Faylita Hicks (she/her/they/them) is a queer Afro-Latinx writer, spoken word artist, and cultural strategist. A new Chicago transplant, Hicks is the author of the critically-acclaimed debut poetry collection HoodWitch (Acre Books, 2019), a finalist for the 2020 Lambda Literary Award for Bisexual Poetry, the 2019 Julie Suk Award, and the 2019 Balcones Poetry Prize. Currently, they are working on a second poetry collection, A Map of My Want (Haymarket Books, 2024), and a debut memoir about their carceral experience, A Body of Wild Light (Haymarket Books, 2025). Both projects are partly supported by grants, fellowships, residencies, and awards from the Art for Justice, Black Mountain Institute, Tin House, and The Right of Return USA.
Hicks released their latest indie spoken word album, A New Name for My Love (Arrondi Productions, 2021) after becoming a voting member of the Recording Academy/GRAMMYs and its Songwriters and Composers Committee for the Texas Chapter. In 2022, they became the first spoken word artist to perform live for the Academy’s Texas Chapter during the regional member-only celebration for the 65th Annual GRAMMY Award nominees at the House of Blues in Houston, TX.

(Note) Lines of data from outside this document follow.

# A fitted model's guesses for known or invented materials

* delafossite PtCoO<sub>2</sub>(0001) deposited on monoclinic Nb<sub>2</sub>O<sub>5</sub>(100): ML-r2SCAN+rVV10 (remark: this method failed a lab check) work of separation 3.01 J m-2
* cubic GaSb(110) deposited on cubic TiN(100), lattice match 2: ML-r2SCAN+rVV10 (remark: this method failed a lab check) work of separation 0.69 J m-2
* rock-salt KF(100) deposited on orthorhombic Cu<sub>2</sub>GeTe<sub>3</sub>(010): ML-r2SCAN+rVV10 (remark: this method failed a lab check) work of separation 0.19 J m-2
* hexagonal Hf(10-11) deposited on trigonal CaMg<sub>2</sub>As<sub>2</sub>(0001): ML-r2SCAN+rVV10 (remark: this method failed a lab check) work of separation 1.74 J m-2
* orthorhombic CaTiO<sub>3</sub>(100) deposited on rhombohedral YOF(01-12), lattice match 2: ML-r2SCAN+rVV10 (remark: this method failed a lab check) work of separation 1.22 J m-2
* tetragonal MgF<sub>2</sub>(100) deposited on cubic ZnS(110): ML-r2SCAN+rVV10 (remark: this method failed a lab check) work of separation 0.37 J m-2
* P-3m1 PdTe2(0001) on C2/m As2Te3(001): ML-r2SCAN+rVV10 (remark: this method failed a lab check) work of separation 0.38 J m-2
* hexagonal MoC(10-11) deposited on rhombohedral AgInO<sub>2</sub>(01-12): ML-r2SCAN+rVV10 (remark: this method failed a lab check) work of separation 2.44 J m-2
* cubic ZnGa<sub>2</sub>O<sub>4</sub>(111) deposited on cubic Si(100): ML-r2SCAN+rVV10 (remark: this method failed a lab check) work of separation 2.60 J m-2
* Pnma NiGe(001) on Fm-3m HfN(100), fit 2: ML-r2SCAN+rVV10 (remark: this method failed a lab check) work of separation 2.23 J m-2
* orthorhombic BaGeO<sub>3</sub>(001) deposited on orthorhombic GeS(100): ML-r2SCAN+rVV10 (remark: this method failed a lab check) work of separation 0.52 J m-2
* Fm-3m SrF2(110) on Pca21 HfO2(100): ML-r2SCAN+rVV10 (remark: this method failed a lab check) work of separation 1.04 J m-2
* cubic Cs<sub>2</sub>TeCl<sub>6</sub>(100) deposited on orthorhombic LaGaO<sub>3</sub>(001): ML-r2SCAN+rVV10 (remark: this method failed a lab check) work of separation 0.31 J m-2
* chalcopyrite CuBS<sub>2</sub>(103) deposited on monoclinic Al<sub>2</sub>O<sub>3</sub>(100): ML-r2SCAN+rVV10 (remark: this method failed a lab check) work of separation 0.40 J m-2
* rock-salt TbTe(100) deposited on cubic Li<sub>2</sub>Te(110), lattice match 2: ML-r2SCAN+rVV10 (remark: this method failed a lab check) work of separation 0.46 J m-2
* F-43m SiGe(110) on Cmm2 V2MoO8(010): ML-r2SCAN+rVV10 (remark: this method failed a lab check) work of separation 2.32 J m-2
* cubic BaMoO<sub>3</sub>(100) deposited on tetragonal SrNb<sub>4</sub>O<sub>6</sub>(001): ML-r2SCAN+rVV10 (remark: this method failed a lab check) work of separation 2.96 J m-2
* Fm-3m MgO(100) on Pnma Sn2S3(101), fit 2: ML-r2SCAN+rVV10 (remark: this method failed a lab check) work of separation 0.31 J m-2
* rhombohedral IrF<sub>3</sub>(10-14) deposited on trigonal SiO<sub>2</sub>(10-10): ML-r2SCAN+rVV10 (remark: this method failed a lab check) work of separation 3.42 J m-2
* Fd-3m LaPt2(111) on Imm2 Cu2GeTe3(121): ML-r2SCAN+rVV10 (remark: this method failed a lab check) work of separation 2.23 J m-2
* cubic ZrB<sub>12</sub>(100) deposited on rhombohedral Ga<sub>3</sub>PO<sub>7</sub>(11-20): ML-r2SCAN+rVV10 (remark: this method failed a lab check) work of separation 2.68 J m-2
* hexagonal Mg(10-10) deposited on hexagonal NbN(10-12): ML-r2SCAN+rVV10 (remark: this method failed a lab check) work of separation 2.55 J m-2
* Fm-3m SrF2(111) on Pm-3m NdHg(111): ML-r2SCAN+rVV10 (remark: this method failed a lab check) work of separation 0.80 J m-2
* hexagonal AlB<sub>2</sub>(0001) deposited on tetragonal Ga<sub>2</sub>Te<sub>5</sub>(121): ML-r2SCAN+rVV10 (remark: this method failed a lab check) work of separation 0.96 J m-2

# Predictions of a model fitted to DFT for real and hypothetical materials

When TlBaOBr (space group P1) is calculated with ML-r²SCAN+rVV10, the estimated E_gap is 2.73 eV.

The former Editor-in-Chief of Black Femme Collective and Borderlands: Texas Poetry Review, Hicks has also received fellowships and residencies from the Tony Award-winning Broadway Advocacy Coalition, Civil Rights Corps, Lambda Literary, and Texas After Violence Project. Their poetry, essays, and digital art have been featured in American Poetry Review, Ecotone, Kenyon Review, Longreads, Academy of American Poets’ Poem-A-Day, Poetry Magazine, Slate, Split This Rock, Texas Observer, The Slowdown Podcast, and Yale Review, amongst others. Their personal account of their time in pretrial incarceration in Hays County is featured in the ITVS Independent Lens 2019 documentary 45 Days in a Texas Jail, and the Brave New Films 2021 documentary narrated by Mahershala Ali Racially Charged: America’s Misdemeanor Problem.
A prolific creative and previously incarcerated artist, Hicks’ is known for their dynamic storytelling methods and compelling narrative arcs. Using poetry, prose, music, video, and live performances—they explore the evolution of personal and national identity, the cyclical nature of grief, the spiritual applications of quantum physics, decolonized eroticism/sensuality, and manifesting personal liberation. Hicks is an Artivist who integrates transformative justice theory into their creative practice, using much of their work to advocate for the lives of marginalized people who make up our global majority.
Born in Gardena, California, but raised in Central Texas, they received their MFA in Creative Writing from Sierra Nevada College’s Low Residency Program (now University of Reno at Incline Village Low Residency MFA Program) in 2018, and started their consultation service, Infinite. Creative. Lit. Ltd. Co., in 2020.